PE and VE gelcoats that you use on a mold surface are designed for continuous lamination. You spray it, let it cure, and then laminate over it. They do have "open" windows - the time between initial cure and when the surface becomes too cured for reliable bonding. My suppliers have always said from the time it is solidly gelled up to about 12 hours.

PE and VE resins have different open windows depending on the specific chemistry. DCPD poyester resins have an open time of 24 hours whereas some other PE's and VE's can have 72 hours or even more open time.

Don't get too caught up with the term tacky. With both gelcoat and resin, tackiness is not the important measure. Each resin can have more or less tackiness when compared with another and still be bondable. What is important is the chemical makeup. Obviously, you can't "feel" the chemistry but that is really what determines the available open time.

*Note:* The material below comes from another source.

Computed values

When Ga6GdNa (P4/mmm) (-4.5% biaxial strain parallel to (110)) is calculated with DFT (PBE), the electronic density of states near the Fermi level (within about 0.2 eV) is 0.452 states/eV per atom, the spin polarisation near the Fermi level is -7.07 %, the highest spin moment of any atom is 6.794 μ_B, the strain energy E_s is 24.87 meV atom⁻¹ and the average in-plane normal stress (+ tensile, − compressive) is -4.771 GPa. We ran DFT (PBEsol) on Pd2Pt2GeSi3 (Pm) and found that its ΔE_f is -0.61 eV atom⁻¹. We ran DFT (PBEsol) on SnPbBa2O6 (P4/mmm) (-1% biaxial strain parallel to (001)) (remark: doubtful) and found that its electronic density of states near the Fermi level (within about 0.2 eV) is 0.037 states/eV per atom. When half-Heusler AuLiSb is calculated with DFT (r2SCAN), the cell parameter a is 6.370 Å, the mass per unit volume is 8.368 g cm⁻³ and the mean NN distance is 2.758 Å. In experiments on it, a = 6.328 Å (ordered ternary Zintl phase, fcc).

On your question about the gelcoat against the mold, yes, that surface will be fully cured. The cure of PE's and VE's, unless modified by additives, are air inhibited. That means a surface exposed to air won't fully cure. This allows for good chemical bonding in secondary operations. Surfaces against molds or covered by impermeable films fully cure. Likewise, additives can "seal" the surface and provide full cure.

Your question about Duratec is related to additives. There are multiple types of additives that can be used to achieve cure. The most well known additive is probably wax (paraffin dissolved in styrene). There are also additives that are more chemical in nature. Duratec uses these chemical additives. Wax additives need to be removed completely or else your bond suffers. The chemical additives vary in secondary bond issues - some don't affect bond and some do. It's been my experience that secondary bonding resin is also a factor. Epoxies may need less surface prep than PE and VE. I would thoroughly test your materials before jumping in with both feet.

Finally, I note that you said you are trying to use polyester resin as a gelcoat. If I'm reading this right, you might find coating the mold surface with straight resin will be hard to achieve. Resin, being rather thin, doesn't always stay where you put it. It runs, it fish-eyes, it separates. It's not made for coating mold surfaces.